### EXTRACT
# # # #
Cursed server build vent

McMonster · February 17, 2024, 12:05pm

I’m working on the most cursed server build in my life. It’s a mix of me, coincidences and bad luck, I just want to vent.

I had ASRock N3150-ITX board gathering dust and some old drives, so I decided to make it into a dedicated remote backup box. Plug the drives, install OS, a bit of configuration, ship to a remote place, what could go wrong?

I couldn’t decide for a long time if I should run Proxmox, Fedora, Debian or something entirely else, so I tested a lot of stuff reinstalling a lot and that took a lot of my limited free time.
Finally decided to install Fedora as usual, SSD died shortly after, like it couldn’t happen when I was still playing with stuff.
Replaced SSD, second install, CMOS battery died, but I thought I broke something with the installation.
Third OS install, I realize it’s the battery. Obviously all the shops just closed. I’m starting to get annoyed.
I’ve updated my basic setup scripts recently and they deleted a lot more in /etc than I expected, I decide to leave USB stick plugged forever.
Fourth OS install, zfs-dkms fails, system randomly loses DNS and drops off the network. My sanity slowly fades away as I add btrfs snapshot of root filesystem as the first action in my install scripts.
I decide it’s Tailscale’s fault (I’ve only started using it recently) with the network problem, even uninstalling doesn’t help, you won’t guess what comes next.
# # # #
### WHAT TO PRODUCE
According to the forum post about the cursed server build, which board had been gathering dust before it was used for the remote backup box?

### INFORMATION SHOWN
# # # #
DFT results

We ran DFT-r2SCAN on InGa2TiP4 in P-42m (on the lattice of InGa2AlP4) and found that its net spin moment is 0.1 μB per atom. When MnMo7 in P4/mmm is calculated with DFT-r2SCAN, the net spin moment is 0.3 μB per atom. We ran DFT-HSE06 on MnSn in C2/m, No. 12 and found that its net spin moment is 2.1 μB per atom. When KCrF6 in R-3, No. 148 (++− spin pattern) is calculated with HISS, the net spin moment is 0.0 μB per atom. We ran DFT-PBEsol on NbCo3NiAg in R3m, No. 160 and found that its net spin moment is 0.4 μB per atom. When WTi5Al2 in P-4m2, No. 115 is calculated with DFT-HSE06, the net spin moment is 0.7 μB per atom. We ran DFT (LDA) on RuNiCoGa in F-43m, No. 216 and found that its net spin moment is 0.4 μB per atom. When Fe2CrCSn in P4/mmm (-2% biaxial strain in the (001) plane) is calculated with MGGAC, the net spin moment is 1.2 μB per atom. We ran MS-B86bl on Ba4Fe in Pm-3m and found that its net spin moment is 0.4 μB per atom. We ran rMS-RPBEl on WRuCo4 in F-43m, No. 216 and found that its net spin moment is 1.1 μB per atom. When CoRuNi2 in Pmm2, No. 25 (Pmm2 atomic arrangement) is calculated with DFT-PBEsol (remark: doubtful), the net spin moment is 0.5 μB per atom. When Ti3Pd2PtIn3 in P-62m, No. 189 ([0001] axis strained uniaxially by +3.6%) is calculated with v2-sregTM, the net spin moment is 0.1 μB per atom. We ran DFT-HSE06 on RbCoBiCl6 in P312, No. 149 (FM) and found that its net spin moment is 0.3 μB per atom. We ran DFT (LDA) on Fe13CoIr2 in P4/mmm, No. 123 and found that its net spin moment is 2.2 μB per atom. We ran DFT-r2SCAN on Ir3Co5 in Pmm2, No. 25 and found that its net spin moment is 1.3 μB per atom. We ran vdW-DF-C09 on BaIrGeO6 in P312, No. 149 (-1% equibiaxial strain in (0001)) and found that its net spin moment is 0.2 μB per atom. When Co4IrNiAl6 in P4mm, No. 99 is calculated with DFT-HSE06, the net spin moment is 0.2 μB per atom. When Sc2Fe3Ir in R-3m (spins parallel) is calculated with DFT-PBEsol, the net spin moment is 0.8 μB per atom. When Sc5Fe4Cu in P4/mmm, No. 123 is calculated with DFT-PBEsol, the net spin moment is 0.2 μB per atom. We ran vdW-DF-C09 on CaCrF6 in Fm-3m, No. 225 and found that its net spin moment is 0.2 μB per atom. When Mn3Co2Pt3Ni4 in P2/m (+1.12% shear strain between [100] and [010]) is calculated with vdW-DF2, the net spin moment is 1.3 μB per atom. We ran DFT-PBEsol on TiFePb in P63/mmc, No. 194 (remark: not the ground state; doubtful) and found that its net spin moment is 0.3 μB per atom. We ran BEEF-vdW on CoPt3 in P4/nmm and found that its net spin moment is 0.6 μB per atom. When Co0.25Pt0.75 (Pm-3m) is measured, the saturation moment per atom is 0.61 μB. We ran OFR2 on Mg4ZrTaFe2Rh8 in I4/mmm, No. 139 and found that its net spin moment is 0.6 μB per atom.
# # # #
### EXERCISE RESULT
The ASRock N3150-ITX board.